How is there such a consensus? This is because, in the past one and a half months, the repression from the government against protesters became ever more brutal. They allowed the police to launch teargas, pellet rounds, and rubber bullets at close distance, not to mention the liberal use of the baton. At the same time, the police unleashed mobsters to attack protesters and ordinary people on the subway platforms and inside the trains. Some of these elements even attacked protesters with knives.

Last week, the police disguised as protesters to infiltrate the movement and provoke adventurist violence. Some mainland Chinese police and state journalist operatives (many of whom hold both credentials) went to the airport to deliberately expose their identities to protesters to incite violence, to create footages of mainland Chinese officials being bullied. The escalation of the government’s violence and conspiratorial tactics led the protesters to conclude a need to change tactics. This means halting any confrontations or surrounding actions in favor of peaceful demonstrations. They hope that by doing so more people would be attracted to the movement while depriving the government an excuse to slander the movement and increase repression.

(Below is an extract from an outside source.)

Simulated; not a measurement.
{"formula": "Sn4AsSe6", "space_group": "Cc", "property": "Mössbauer parameters", "of": {"nucleus": "119Sn"}, "method": {"name": "r²SCAN+rVV10", "program": "dft", "known_error": "In our tests its isomer shifts missed 27 measured ones by 0.12 mm/s on average, and its splittings were typically a quarter off, and too large for tin(II)."}, "notes": ["The parameters are for atoms at rest. Velocities are for the γ ray of 23.87 keV. The splitting has the sign of eQVzz, for the excited level's tabulated quadrupole moment Q of −132 mb (Stone, IAEA, INDC(NDS)-0833, 2021). A site's number counts its element's sites in the structure's order.", "The isomer shift is against CaSnO₃ or SnO₂, from the density at the nucleus by a straight line that is fitted to the measured shifts of 27 sites. How well it ranks similar crystals hasn't been tested.", "Spin–orbit coupling is left out, which can move the gradients at and beside Sn. In our tests it moved some heavy elements' by next to nothing, and Bi's in Bi₂Se₃ by over half.", "Where the asymmetry is near 1, the signs and Vzz's axis say little."], "values": {"sites": {"Sn1": {"isomer_shift_mm_per_s": 3.15, "quadrupole_splitting_mm_per_s": 1.18, "Vzz_1e21_V_per_m2": -12.9, "asymmetry": 0.78, "Vzz_axis": "at 34° to its shortest bond (to Se)"}, "Sn2": {"isomer_shift_mm_per_s": 3.63, "quadrupole_splitting_mm_per_s": -0.39, "Vzz_1e21_V_per_m2": 4.2, "asymmetry": 0.87, "Vzz_axis": "at 67° to its shortest bond (to Se)"}, "Sn3": {"isomer_shift_mm_per_s": 3.05, "quadrupole_splitting_mm_per_s": 0.41, "Vzz_1e21_V_per_m2": -4.71, "asymmetry": 0.57, "Vzz_axis": "at 19° to its shortest bond (to Se)"}, "Sn4": {"isomer_shift_mm_per_s": 3.4, "quadrupole_splitting_mm_per_s": 0.86, "Vzz_1e21_V_per_m2": -10.1, "asymmetry": 0.42, "Vzz_axis": "at 38° to its shortest bond (to Se)"}}, "mean_isomer_shift_mm_per_s": 3.31}, "structure": {"cell": {"a": 16.927, "b": 6.718, "c": 13.67, "beta": 126.85}, "sites": [["Sn", "4a", 0, 0.1215, 0], ["Sn", "4a", 0.0481, 0.3327, 0.3282], ["Sn", "4a", 0.1957, 0.1735, 0.7788], ["Sn", "4a", 0.36, 0.2524, 0.1852], ["As", "4a", 0.2679, 0.2336, 0.5324], ["Se", "4a", 0.0511, 0.2699, 0.5395], ["Se", "4a", 0.0673, 0.2433, 0.8527], ["Se", "4a", 0.1607, 0.2166, 0.2215], ["Se", "4a", 0.337, 0.4813, 1.0058], ["Se", "4a", 0.3475, 0.2573, 0.7484], ["Se", "4a", 0.378, -0.0017, 0.037]], "relaxed_in": "r²SCAN+rVV10", "starting_structure": "a calculated one from the Alexandria database"}, "ground_state": {"method": "r²SCAN+rVV10", "program": "dft", "energy_above_hull_meV_per_atom": 151, "magnetic_order": "none"}, "notes_on_the_results": {"notes": ["By Löwdin's projections, Sn1's valence shell holds 1.75 s and 1.87 p electrons, of which the p orbital along the axis of Vzz holds 0.70 electrons, and the two across it 0.59 each on average; Sn3's valence shell holds 1.71 s and 1.85 p electrons, of which the p orbital along the axis of Vzz holds 0.63 electrons, and the two across it 0.61 each on average; Sn4's valence shell holds 1.84 s and 1.80 p electrons, of which the p orbital along the axis of Vzz holds 0.69 electrons, and the two across it 0.56 each on average. These counts move charge from anions to cations, so they compare only between sites with like neighbours, and to about 0.03 electron. In our tests an imbalance of under 0.2 electron followed the gradient poorly. In a few test crystals an s electron was worth about +3.6 mm/s of shift, and a p electron −0.4.", "The remaining notes are on the crystal's structure and ground state.", "The ground state's Fermi level lies about 0.3 eV below a gap of about 0.6 eV, with 2 holes between them for every 22 atoms."]}, "run_times": {"this_property": ["r²SCAN+rVV10 single point with electric field gradients, 2 runs (22 atoms): 97 s (180 k-points) and 2.3 min (320 k-points) on 16 vCPUs (Intel Xeon).", "r²SCAN+rVV10 single point (22 atoms, 180 k-points): 2.8 min on 16 vCPUs (Intel Xeon).", "Together these used 1.8 vCPU-hours."]}}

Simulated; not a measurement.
{"formula": "WMoB", "space_group": "Fmmm", "property": "plasma frequency and Fermi velocity", "method": {"name": "r²SCAN", "program": "The DFT code and BoltzTraP2 26.3.1", "known_error": "In our tests on 28 metals, its plasma frequencies missed the measured ones by 13% in the median and were mostly too high, most of all in the magnets Fe and FeSn, at 1.7 and 2.6 times the measured."}, "notes": ["BoltzTraP2 interpolated the bands from 3375 irreducible k-points. The sums over the Fermi surface are at 300 K, without spin–orbit coupling. The plasma frequency is Drude's, unscreened. All electrons are taken to have one mean free path λ, which isn't calculated. Correlations that make electrons heavier are left out."], "structure": {"cell": {"a": 4.754, "b": 7.811, "c": 7.89}, "sites": [["W", "8i", 0, 0, 0.1693], ["Mo", "8h", 0, 0.3293, 0], ["B", "8f", 0.25, 0.25, 0.25]], "relaxed_in": "r²SCAN", "starting_structure": "a calculated one from the Materials Project"}, "values": {"plasma_frequency_eV": 5.84, "rms_fermi_velocity_1e5_m_per_s": 5.18, "resistivity_times_mean_free_path_1e-16_ohm_m2": 8.12, "lowest_plasma_frequency_eV": 5.5, "highest_plasma_frequency_eV": 6.32, "resistivity_times_mean_free_path_along_best_axis_1e-16_ohm_m2": 7.0, "resistivity_times_mean_free_path_along_worst_axis_1e-16_ohm_m2": 9.24}, "ground_state": {"method": "r²SCAN", "program": "dft", "energy_above_hull_meV_per_atom": 49, "magnetic_order": "none"}, "notes_on_the_results": {"notes": ["The plasma frequency is 6.32 eV along a, 5.67 along c and 5.50 along b, with a root mean square of 5.84. On their own k-mesh, these sums have 0.60 states per eV and atom at the Fermi level.", "The resistivity times λ is 7.00 × 10⁻¹⁶ Ω m² along a, 8.44 along c and 9.24 along b, with a harmonic mean of 8.12."]}, "run_times": {"this_property": ["r²SCAN single point with band energies, 5 runs (6 atoms, 576 k-points): from 10 s (bands at 171 k-points) to 20 s (bands at 320 k-points) on 4 vCPUs (AMD EPYC), summing to 79 s.", "r²SCAN single point with band energies, 3 runs (6 atoms, 576 k-points): from 11 s (bands at 1,166 k-points) to 13 s (bands at 1,687 k-points) on 16 vCPUs (AMD EPYC), summing to 37 s.", "BoltzTraP2, band interpolation and Boltzmann transport, 3 runs (6 atoms, 5 bands): from 9 s (171 irreducible k-points) to 22 s (1,166 irreducible k-points) on 4 vCPUs (AMD EPYC), summing to 42 s.", "BoltzTraP2, band interpolation and Boltzmann transport (6 atoms, 5 bands, 3,375 irreducible k-points): 53 s on 32 vCPUs (AMD EPYC).", "Together these used 46 vCPU-minutes."]}}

The two phases of movement

The process of the Anti-Extradition movement that erupted since June 9 could be roughly divided into early and later phases.

The first phase would be between June 9 and July 20. During this phase, there were mostly peaceful demonstrations (with the two million-strong protest of June 16 at its height), which also included the besieging of Legislative Council and government buildings. These resulted in Chief Executive Carrie Lam’s concession to postpone the extradition bill that fell short of a full retraction.

This first phase was characterized by the defensive posture of the government and the masses’ bravery, creativity, and flexibility. For example, as the police were ready to charge the protesters after the masses encircled the Legislative Council building, the masses rapidly conducted an orderly retreat rather than fighting the police. Another example was in early July when the movement was spreading to other districts outside of Hong Kong island by way of active organizing of protests.

The second phase is from July 21 up until now. During this phase the government condoned the mobsters’ attack on protesters; the police also increased the level of repression. The Hong Kong government refuses to respond to the Five Demands from the protesters (including the retraction of characterizing the movement as “riots,” the release of arrested protesters, the retraction of the extradition bill, the responsibility of police brutality, and the formation of an independent investigation commission into violence).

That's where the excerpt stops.